_Given passage:_

I use regexes all the time, in emacs, python, perl, bash, sed, awk, grep and more...

and just about every time the regex syntax is mixed with single quotes, double quotes, backslashes, $variable names and more from the "enclosing language or tool".

If I have a parenthesis or $, I'm always wondering if it is part of the enclosing language, or the matching pattern, or the literal. Also, the kind of regex adds to the confusion (basic or extended regex?)

I think it would be nice to have a syntax highlighter that would help with this, independent of language. green for variable or other language construct, red for regex pattern, white for matching literal.

replies(1): >>43759153 #
2. recursivecaveat ◴[] No.43759153[source]
Wait until somebody uses string templating to insert something that ends with a backslash, changing the meaning of following characters from what the syntax highlighting thinks; a curse be upon that person.

Escaping/quoting is such a mud pile everywhere because it's in-band communication, but nobody would tolerate all out-of-band because it's too tedious. At least newer languages are getting better with things like 'raw' strings or Rust's arbitrarily long delimeters, but I'd still like more control.

I'm surprised I never see languages adopt directed delimeters like {my string} or something, since it lets you avoid escaping in the very common case of balanced internal delimeters.

_Work order:_ From the regex thread above, list every language or tool in which the first commenter says they use regexes.

_Source data:_

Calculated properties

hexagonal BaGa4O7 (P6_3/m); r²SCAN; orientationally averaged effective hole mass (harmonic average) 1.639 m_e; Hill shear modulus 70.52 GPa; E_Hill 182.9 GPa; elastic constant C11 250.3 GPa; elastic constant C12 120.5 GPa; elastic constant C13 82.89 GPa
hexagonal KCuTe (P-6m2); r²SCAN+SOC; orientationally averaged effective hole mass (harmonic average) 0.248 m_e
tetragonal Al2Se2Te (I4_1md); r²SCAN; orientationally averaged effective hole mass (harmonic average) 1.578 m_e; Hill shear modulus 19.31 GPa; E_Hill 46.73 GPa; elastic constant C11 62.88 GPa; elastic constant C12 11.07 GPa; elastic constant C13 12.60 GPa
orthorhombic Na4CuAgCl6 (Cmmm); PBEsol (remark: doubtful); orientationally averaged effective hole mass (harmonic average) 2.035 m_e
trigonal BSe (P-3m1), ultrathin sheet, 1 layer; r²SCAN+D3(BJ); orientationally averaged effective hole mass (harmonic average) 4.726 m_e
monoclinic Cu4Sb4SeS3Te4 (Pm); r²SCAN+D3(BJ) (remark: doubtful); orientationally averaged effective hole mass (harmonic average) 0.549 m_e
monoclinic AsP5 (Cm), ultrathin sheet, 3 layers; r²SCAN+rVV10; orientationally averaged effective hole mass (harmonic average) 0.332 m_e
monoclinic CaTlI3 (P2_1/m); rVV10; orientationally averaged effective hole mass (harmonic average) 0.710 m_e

* * *

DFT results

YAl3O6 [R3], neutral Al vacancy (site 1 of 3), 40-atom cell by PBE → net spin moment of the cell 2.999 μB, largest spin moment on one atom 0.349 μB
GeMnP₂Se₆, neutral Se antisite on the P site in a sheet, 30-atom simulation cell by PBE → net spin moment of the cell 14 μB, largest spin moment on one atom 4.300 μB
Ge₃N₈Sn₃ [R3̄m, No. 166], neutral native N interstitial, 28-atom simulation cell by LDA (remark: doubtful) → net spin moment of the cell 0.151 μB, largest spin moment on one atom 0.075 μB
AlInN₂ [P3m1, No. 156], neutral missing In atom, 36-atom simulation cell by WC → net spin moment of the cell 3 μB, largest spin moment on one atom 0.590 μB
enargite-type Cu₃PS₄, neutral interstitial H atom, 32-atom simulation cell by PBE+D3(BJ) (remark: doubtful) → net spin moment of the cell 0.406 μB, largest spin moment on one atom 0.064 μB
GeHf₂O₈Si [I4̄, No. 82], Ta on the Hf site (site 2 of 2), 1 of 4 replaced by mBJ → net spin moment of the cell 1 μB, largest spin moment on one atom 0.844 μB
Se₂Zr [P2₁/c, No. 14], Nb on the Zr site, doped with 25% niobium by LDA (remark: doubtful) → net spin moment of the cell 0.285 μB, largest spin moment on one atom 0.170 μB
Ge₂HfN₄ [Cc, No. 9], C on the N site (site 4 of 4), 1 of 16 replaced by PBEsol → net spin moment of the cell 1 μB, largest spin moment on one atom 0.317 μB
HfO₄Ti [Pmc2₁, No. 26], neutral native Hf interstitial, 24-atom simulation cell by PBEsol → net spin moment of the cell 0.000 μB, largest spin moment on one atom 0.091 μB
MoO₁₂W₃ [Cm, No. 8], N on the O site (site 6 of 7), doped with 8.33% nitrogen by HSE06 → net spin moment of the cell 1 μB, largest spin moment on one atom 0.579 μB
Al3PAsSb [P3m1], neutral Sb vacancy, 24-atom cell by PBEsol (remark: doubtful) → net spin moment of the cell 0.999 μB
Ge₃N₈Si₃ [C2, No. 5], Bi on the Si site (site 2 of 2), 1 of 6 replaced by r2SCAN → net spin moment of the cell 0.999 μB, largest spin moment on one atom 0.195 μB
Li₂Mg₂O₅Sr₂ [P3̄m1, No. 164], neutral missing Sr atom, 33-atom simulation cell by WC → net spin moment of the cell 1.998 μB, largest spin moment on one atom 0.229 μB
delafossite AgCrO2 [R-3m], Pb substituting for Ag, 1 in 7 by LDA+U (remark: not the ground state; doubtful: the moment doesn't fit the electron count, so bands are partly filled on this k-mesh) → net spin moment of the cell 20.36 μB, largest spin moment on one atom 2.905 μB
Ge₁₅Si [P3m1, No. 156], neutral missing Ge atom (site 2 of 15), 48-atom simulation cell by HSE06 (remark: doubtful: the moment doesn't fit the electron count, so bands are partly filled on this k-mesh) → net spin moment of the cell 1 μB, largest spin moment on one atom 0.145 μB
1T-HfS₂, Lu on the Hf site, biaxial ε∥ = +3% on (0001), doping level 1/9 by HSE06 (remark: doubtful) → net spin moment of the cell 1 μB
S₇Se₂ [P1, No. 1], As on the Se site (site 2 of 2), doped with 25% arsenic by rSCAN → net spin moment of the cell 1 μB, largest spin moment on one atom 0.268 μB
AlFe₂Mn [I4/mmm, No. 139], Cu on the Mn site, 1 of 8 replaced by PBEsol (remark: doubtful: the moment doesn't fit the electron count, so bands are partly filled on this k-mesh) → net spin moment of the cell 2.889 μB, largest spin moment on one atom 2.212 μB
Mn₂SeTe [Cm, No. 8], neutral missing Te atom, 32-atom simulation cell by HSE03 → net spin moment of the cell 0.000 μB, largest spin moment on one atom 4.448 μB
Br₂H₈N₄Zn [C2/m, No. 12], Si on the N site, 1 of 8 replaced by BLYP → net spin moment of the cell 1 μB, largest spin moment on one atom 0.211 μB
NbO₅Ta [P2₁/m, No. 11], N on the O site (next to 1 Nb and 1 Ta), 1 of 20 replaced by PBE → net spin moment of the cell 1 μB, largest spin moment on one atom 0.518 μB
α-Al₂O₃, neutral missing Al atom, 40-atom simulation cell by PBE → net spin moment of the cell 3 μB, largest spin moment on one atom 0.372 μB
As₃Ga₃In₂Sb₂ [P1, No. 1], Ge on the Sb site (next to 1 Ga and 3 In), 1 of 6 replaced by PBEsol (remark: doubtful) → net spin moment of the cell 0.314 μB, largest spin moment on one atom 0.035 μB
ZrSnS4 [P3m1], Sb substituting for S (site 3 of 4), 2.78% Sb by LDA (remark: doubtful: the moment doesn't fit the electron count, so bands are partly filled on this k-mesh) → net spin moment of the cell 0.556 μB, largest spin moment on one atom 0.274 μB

_Exercise response:_ emacs, python, perl, bash, sed, awk, grep